EXERCISE TEXT
[Start of Attachment]

I had a professor once with whom I argued quite vociferously about the symbolism of the white whale in Herman Melville’s Moby Dick. To this professor, the whale and its whiteness represented the juxtaposition of Evil hiding behind a façade of Good, how one cannot exist without the other, and just as Ahab wanted to be the instrument by which Evil was defeated, so too would the whale be the instrument by which Good fell with it. And since Ahab ultimately failed, Evil remains in the guise of Good, and humanity continues to fall.

Plausible, certainly. But still. I thought it was bullshit. I thought Ahab was a crazy bastard who had delusions of grandeur, and I saw the whale as something he couldn’t control—something beyond him, something with powers he couldn’t understand, something with motivations that were unfathomable. Something that was, when you think about it, godlike. And it was my theory that Ahab wanted to justify his need to slay his god, to—as mankind always does—exert his own will by thwarting his gods and turning that god into a demon to rationalize his megalomania.

It’s a theme that’s pretty much everywhere. Prometheus and his hubris in his attempt to touch the face of his god and getting brutally thwarted for it. Look at Mary Shelley’s Frankenstein, for example, the full title of which is, of course, Frankenstein: or, The Modern Prometheus. Here, again, a man attempts to wield powers reserved for gods, and not only is he punished, he’s punished by the thing he created with those powers. We see this same theme again in the not-really-a-prequel to Alien, Ridley Scott’s aptly named Prometheus, which was fairly universally hissed at, but thematically and symbolically speaking, it was pretty damned spot-on.

[End of Attachment]

WORK ORDER
According to the text on the symbolism of the white whale, what is the full title of Mary Shelley's Frankenstein?

RECORDED INFORMATION
[Start of Attachment]

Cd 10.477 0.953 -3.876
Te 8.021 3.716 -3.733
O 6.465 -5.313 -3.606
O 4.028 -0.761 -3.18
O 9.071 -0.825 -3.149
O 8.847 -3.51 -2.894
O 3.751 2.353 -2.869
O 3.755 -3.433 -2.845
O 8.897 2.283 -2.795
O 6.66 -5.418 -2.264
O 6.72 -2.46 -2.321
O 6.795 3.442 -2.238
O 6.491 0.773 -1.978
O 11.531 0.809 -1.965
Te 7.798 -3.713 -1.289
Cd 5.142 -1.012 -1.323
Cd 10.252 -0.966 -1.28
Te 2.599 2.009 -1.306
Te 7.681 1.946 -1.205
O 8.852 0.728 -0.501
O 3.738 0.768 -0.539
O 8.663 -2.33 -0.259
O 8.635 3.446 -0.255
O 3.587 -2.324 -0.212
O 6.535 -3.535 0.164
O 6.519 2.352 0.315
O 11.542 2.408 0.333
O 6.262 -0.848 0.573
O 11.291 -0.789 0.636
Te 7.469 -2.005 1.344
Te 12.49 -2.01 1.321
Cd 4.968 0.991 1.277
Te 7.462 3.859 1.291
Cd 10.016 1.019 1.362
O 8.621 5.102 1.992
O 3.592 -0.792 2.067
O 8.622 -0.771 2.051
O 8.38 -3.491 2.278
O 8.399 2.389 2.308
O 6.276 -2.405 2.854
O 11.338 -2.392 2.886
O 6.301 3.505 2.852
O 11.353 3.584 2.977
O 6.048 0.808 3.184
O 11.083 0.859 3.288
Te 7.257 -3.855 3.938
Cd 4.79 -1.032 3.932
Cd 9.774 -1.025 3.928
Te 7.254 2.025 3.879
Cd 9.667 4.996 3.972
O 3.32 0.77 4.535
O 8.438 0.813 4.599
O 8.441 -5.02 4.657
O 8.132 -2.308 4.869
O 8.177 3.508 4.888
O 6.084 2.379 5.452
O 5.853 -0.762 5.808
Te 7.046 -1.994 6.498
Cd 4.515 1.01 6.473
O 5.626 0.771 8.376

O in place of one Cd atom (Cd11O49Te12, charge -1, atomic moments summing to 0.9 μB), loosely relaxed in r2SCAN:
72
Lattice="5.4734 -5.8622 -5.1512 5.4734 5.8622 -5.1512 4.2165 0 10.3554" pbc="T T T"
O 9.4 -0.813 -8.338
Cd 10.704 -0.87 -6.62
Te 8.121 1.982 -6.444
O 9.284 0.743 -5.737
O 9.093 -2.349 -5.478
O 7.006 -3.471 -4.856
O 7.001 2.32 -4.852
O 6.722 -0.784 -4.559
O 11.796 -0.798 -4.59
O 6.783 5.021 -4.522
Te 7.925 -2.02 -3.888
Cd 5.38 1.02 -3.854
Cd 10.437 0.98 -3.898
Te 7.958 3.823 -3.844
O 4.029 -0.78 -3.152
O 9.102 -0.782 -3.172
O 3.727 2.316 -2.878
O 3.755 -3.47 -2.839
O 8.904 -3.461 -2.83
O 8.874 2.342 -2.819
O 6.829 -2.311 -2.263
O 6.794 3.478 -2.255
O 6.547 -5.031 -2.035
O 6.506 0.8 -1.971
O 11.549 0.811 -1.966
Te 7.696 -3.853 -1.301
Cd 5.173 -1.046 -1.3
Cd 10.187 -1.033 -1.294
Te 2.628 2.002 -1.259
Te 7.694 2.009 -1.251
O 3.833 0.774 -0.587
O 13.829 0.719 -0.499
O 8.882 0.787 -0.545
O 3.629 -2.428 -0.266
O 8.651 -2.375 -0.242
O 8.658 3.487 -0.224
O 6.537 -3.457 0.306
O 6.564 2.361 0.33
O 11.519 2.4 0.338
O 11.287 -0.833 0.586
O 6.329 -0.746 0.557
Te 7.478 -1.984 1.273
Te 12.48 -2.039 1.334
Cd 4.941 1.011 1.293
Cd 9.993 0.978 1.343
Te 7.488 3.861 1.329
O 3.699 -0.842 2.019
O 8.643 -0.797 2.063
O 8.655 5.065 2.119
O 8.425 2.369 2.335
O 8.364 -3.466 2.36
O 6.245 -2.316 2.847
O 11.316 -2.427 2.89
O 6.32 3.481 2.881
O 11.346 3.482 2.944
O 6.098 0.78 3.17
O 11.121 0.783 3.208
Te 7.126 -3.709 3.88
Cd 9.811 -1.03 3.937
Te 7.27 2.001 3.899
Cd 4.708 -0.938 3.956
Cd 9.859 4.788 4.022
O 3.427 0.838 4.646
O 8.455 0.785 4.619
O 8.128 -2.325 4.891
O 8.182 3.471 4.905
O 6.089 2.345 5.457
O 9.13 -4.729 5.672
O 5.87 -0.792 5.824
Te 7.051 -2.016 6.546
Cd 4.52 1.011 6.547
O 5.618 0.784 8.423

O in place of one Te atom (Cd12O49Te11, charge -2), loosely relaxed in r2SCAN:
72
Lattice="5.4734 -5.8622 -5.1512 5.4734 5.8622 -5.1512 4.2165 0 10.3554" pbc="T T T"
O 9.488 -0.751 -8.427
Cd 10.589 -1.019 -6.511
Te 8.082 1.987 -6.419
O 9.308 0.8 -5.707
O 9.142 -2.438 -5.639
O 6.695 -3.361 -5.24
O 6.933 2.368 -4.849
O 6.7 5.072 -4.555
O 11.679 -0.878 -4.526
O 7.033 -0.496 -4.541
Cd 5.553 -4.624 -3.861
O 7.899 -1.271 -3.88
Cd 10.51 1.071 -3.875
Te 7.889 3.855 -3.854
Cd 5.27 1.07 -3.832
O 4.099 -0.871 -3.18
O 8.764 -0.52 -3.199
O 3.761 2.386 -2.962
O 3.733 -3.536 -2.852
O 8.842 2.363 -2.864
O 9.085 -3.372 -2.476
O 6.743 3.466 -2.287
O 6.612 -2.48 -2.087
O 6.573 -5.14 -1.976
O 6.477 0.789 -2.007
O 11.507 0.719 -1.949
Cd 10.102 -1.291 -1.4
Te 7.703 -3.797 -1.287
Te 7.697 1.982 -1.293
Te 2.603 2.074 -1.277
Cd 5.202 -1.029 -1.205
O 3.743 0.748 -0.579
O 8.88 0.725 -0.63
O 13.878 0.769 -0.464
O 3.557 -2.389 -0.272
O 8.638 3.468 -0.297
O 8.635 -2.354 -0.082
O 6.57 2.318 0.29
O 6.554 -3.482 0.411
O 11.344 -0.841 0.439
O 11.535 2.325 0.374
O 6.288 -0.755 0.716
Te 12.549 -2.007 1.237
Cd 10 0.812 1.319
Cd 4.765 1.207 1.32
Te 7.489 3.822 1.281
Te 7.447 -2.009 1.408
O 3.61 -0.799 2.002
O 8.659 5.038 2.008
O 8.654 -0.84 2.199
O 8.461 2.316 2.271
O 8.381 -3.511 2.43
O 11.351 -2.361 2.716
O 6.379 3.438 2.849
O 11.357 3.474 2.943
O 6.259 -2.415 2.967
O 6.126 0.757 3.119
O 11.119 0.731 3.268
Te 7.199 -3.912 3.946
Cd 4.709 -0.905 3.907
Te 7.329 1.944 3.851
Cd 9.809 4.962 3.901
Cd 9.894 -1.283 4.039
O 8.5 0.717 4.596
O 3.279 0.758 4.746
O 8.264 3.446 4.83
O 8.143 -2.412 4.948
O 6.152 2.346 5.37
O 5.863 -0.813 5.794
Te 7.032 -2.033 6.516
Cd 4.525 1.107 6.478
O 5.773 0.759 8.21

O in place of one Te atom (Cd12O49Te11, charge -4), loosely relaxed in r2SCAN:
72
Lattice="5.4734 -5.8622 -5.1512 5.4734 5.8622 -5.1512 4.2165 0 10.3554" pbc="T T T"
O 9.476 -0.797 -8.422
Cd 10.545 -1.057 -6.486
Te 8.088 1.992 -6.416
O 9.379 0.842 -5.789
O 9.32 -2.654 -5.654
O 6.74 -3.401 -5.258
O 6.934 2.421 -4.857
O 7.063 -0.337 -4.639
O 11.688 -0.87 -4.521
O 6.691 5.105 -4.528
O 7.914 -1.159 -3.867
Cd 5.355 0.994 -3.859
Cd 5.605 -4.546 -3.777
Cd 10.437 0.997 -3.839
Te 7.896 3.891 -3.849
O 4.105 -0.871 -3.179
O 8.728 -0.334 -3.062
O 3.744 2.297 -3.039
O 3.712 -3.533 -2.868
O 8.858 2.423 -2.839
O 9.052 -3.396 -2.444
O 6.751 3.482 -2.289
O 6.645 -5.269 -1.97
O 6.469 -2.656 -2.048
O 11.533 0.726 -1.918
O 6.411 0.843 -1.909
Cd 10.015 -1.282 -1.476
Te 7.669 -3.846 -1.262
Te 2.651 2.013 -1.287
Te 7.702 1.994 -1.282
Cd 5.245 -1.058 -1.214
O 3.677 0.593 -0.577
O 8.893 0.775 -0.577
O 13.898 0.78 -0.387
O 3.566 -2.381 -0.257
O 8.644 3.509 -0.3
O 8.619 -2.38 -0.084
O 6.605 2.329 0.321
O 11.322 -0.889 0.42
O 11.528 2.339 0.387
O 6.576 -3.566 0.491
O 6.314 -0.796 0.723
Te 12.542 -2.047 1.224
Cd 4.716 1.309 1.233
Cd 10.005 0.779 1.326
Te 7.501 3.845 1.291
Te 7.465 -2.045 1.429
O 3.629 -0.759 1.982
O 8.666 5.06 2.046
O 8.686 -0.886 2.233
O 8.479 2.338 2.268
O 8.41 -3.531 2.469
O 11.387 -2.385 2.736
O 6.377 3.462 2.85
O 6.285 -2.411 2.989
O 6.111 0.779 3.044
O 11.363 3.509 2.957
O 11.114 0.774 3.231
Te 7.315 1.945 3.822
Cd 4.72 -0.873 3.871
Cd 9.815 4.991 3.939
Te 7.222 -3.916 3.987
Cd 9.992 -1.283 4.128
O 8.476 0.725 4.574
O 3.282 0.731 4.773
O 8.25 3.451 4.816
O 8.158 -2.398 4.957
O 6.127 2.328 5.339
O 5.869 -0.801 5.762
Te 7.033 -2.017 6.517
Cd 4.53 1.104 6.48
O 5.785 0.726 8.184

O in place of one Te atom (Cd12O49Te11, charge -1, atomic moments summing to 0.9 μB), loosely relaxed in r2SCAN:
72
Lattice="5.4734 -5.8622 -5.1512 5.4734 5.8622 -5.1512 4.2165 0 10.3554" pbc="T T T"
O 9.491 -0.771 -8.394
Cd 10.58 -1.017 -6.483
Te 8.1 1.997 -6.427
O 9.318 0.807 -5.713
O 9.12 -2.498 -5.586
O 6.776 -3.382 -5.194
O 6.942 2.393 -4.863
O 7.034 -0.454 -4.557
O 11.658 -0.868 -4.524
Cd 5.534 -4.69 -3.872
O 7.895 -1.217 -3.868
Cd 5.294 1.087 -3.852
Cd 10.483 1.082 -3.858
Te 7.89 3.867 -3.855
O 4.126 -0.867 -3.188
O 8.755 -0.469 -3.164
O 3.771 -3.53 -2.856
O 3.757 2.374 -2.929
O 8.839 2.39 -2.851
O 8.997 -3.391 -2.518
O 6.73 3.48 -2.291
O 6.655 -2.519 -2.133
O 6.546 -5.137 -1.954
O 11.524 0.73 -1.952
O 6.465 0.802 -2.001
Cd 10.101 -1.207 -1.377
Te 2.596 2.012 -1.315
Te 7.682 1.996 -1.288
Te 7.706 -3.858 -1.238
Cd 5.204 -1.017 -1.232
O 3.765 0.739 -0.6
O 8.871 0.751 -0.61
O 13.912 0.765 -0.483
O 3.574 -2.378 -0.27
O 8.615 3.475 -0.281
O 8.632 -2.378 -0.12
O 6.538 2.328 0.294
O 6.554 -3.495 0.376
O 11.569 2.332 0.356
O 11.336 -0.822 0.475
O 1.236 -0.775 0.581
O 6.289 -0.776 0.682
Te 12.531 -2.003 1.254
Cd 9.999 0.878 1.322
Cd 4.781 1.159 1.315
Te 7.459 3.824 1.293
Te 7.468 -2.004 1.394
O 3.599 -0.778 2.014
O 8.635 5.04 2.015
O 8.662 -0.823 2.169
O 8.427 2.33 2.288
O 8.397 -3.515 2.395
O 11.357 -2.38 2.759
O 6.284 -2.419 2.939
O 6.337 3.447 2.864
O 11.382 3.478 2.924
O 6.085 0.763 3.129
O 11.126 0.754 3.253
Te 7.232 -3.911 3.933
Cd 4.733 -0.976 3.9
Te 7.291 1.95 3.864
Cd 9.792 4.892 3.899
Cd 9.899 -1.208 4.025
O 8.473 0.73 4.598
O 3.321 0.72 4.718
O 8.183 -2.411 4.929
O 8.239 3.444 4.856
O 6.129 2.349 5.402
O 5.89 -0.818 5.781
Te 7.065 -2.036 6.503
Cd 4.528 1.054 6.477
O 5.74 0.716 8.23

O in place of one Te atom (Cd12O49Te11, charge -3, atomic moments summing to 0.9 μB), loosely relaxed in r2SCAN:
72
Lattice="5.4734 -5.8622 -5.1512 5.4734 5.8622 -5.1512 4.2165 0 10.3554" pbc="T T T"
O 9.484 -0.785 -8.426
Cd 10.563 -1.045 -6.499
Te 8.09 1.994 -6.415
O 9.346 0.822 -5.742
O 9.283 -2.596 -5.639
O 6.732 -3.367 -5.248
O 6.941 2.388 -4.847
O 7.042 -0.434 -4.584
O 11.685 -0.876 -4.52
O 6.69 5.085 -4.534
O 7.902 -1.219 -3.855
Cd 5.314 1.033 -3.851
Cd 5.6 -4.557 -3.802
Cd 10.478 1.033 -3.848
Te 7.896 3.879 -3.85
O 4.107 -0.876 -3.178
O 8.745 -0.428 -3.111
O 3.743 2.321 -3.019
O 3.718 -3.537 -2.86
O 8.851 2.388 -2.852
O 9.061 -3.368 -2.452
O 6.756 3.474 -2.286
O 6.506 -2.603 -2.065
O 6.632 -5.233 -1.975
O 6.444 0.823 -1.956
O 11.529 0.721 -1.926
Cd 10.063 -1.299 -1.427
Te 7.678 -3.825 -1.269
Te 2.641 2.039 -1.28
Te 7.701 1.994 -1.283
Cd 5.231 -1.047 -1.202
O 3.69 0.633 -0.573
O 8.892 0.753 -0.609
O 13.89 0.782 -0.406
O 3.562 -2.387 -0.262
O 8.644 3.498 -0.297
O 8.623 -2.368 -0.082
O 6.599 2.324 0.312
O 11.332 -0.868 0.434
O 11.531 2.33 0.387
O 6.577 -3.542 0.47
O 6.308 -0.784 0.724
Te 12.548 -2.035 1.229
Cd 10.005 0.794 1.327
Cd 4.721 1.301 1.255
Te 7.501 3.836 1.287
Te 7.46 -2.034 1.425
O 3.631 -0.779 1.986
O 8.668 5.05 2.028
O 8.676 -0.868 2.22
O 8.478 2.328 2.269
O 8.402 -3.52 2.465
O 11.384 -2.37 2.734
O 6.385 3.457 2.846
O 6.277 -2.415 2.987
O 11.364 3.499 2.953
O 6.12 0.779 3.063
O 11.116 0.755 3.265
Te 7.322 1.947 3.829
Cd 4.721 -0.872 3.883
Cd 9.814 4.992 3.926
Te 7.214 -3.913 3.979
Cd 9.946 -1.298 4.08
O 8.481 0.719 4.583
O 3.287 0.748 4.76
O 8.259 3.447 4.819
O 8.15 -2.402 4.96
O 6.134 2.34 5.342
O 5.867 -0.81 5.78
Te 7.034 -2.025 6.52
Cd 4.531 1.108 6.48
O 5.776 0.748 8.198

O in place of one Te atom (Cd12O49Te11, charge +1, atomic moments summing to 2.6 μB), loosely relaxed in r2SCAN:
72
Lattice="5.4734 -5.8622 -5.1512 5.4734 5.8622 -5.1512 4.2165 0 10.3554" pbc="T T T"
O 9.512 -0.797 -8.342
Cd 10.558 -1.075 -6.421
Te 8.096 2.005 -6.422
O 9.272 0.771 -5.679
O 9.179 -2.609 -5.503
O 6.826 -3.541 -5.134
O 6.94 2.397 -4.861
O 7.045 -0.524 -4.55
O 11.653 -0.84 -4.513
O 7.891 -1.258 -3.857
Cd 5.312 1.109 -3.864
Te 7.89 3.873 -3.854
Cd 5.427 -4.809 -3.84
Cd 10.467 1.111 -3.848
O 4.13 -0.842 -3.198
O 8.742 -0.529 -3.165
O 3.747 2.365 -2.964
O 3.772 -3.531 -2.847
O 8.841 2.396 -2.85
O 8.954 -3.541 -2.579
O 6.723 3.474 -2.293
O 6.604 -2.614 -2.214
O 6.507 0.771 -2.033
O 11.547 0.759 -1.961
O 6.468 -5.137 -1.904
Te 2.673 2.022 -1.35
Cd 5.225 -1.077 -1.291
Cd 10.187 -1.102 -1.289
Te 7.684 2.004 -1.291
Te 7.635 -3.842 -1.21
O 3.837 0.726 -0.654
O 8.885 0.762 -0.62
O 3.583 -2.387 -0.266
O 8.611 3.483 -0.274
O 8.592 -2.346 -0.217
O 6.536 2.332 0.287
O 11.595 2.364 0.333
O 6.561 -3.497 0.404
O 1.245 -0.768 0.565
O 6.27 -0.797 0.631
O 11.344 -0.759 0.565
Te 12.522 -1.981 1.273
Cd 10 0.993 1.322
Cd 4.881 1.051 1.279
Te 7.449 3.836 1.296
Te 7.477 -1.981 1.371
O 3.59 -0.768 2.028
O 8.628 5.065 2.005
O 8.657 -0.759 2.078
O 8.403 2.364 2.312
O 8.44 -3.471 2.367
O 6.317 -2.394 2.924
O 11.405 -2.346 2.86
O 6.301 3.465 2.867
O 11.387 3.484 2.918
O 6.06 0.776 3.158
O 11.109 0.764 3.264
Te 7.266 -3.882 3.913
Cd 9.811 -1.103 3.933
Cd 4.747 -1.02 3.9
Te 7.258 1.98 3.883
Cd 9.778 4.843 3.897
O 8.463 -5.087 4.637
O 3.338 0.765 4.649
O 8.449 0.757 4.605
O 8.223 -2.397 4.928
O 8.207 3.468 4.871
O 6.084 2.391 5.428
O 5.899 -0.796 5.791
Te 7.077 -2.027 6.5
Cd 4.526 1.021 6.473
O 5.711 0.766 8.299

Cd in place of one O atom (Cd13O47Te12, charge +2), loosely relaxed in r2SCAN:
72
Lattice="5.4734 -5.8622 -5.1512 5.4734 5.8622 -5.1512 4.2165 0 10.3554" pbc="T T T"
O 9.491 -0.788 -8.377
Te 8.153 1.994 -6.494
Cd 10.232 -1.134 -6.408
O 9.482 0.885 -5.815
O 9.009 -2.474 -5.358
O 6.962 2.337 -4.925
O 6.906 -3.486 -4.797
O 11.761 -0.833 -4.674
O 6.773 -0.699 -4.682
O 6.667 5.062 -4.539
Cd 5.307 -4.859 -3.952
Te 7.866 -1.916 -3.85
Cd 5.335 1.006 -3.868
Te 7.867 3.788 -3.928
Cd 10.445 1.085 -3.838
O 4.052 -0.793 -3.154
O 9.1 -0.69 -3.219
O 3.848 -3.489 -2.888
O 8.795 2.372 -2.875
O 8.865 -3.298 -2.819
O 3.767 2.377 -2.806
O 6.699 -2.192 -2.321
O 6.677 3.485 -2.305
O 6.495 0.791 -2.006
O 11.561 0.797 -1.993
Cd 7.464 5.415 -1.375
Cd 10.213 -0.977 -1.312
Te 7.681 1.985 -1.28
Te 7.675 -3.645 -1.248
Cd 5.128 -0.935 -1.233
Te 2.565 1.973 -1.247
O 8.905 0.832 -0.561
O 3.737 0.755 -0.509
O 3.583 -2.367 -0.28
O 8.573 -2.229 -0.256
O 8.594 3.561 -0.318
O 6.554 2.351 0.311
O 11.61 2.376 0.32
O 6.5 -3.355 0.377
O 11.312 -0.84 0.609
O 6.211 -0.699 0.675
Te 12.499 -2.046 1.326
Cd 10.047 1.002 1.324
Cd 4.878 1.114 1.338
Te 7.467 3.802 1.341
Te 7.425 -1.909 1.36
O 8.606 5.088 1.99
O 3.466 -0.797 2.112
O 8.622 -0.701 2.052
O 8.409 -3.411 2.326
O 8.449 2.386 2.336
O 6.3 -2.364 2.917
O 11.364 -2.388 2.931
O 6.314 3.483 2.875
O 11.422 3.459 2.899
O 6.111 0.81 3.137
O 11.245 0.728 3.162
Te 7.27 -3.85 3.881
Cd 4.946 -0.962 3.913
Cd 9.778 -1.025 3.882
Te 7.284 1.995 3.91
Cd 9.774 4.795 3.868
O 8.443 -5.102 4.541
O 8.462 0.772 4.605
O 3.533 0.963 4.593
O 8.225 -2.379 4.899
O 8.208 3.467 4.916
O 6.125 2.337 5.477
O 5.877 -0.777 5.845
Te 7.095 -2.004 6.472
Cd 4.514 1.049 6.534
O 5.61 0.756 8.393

[End of Attachment]

ANSWER SPACE
Frankenstein: or, The Modern Prometheus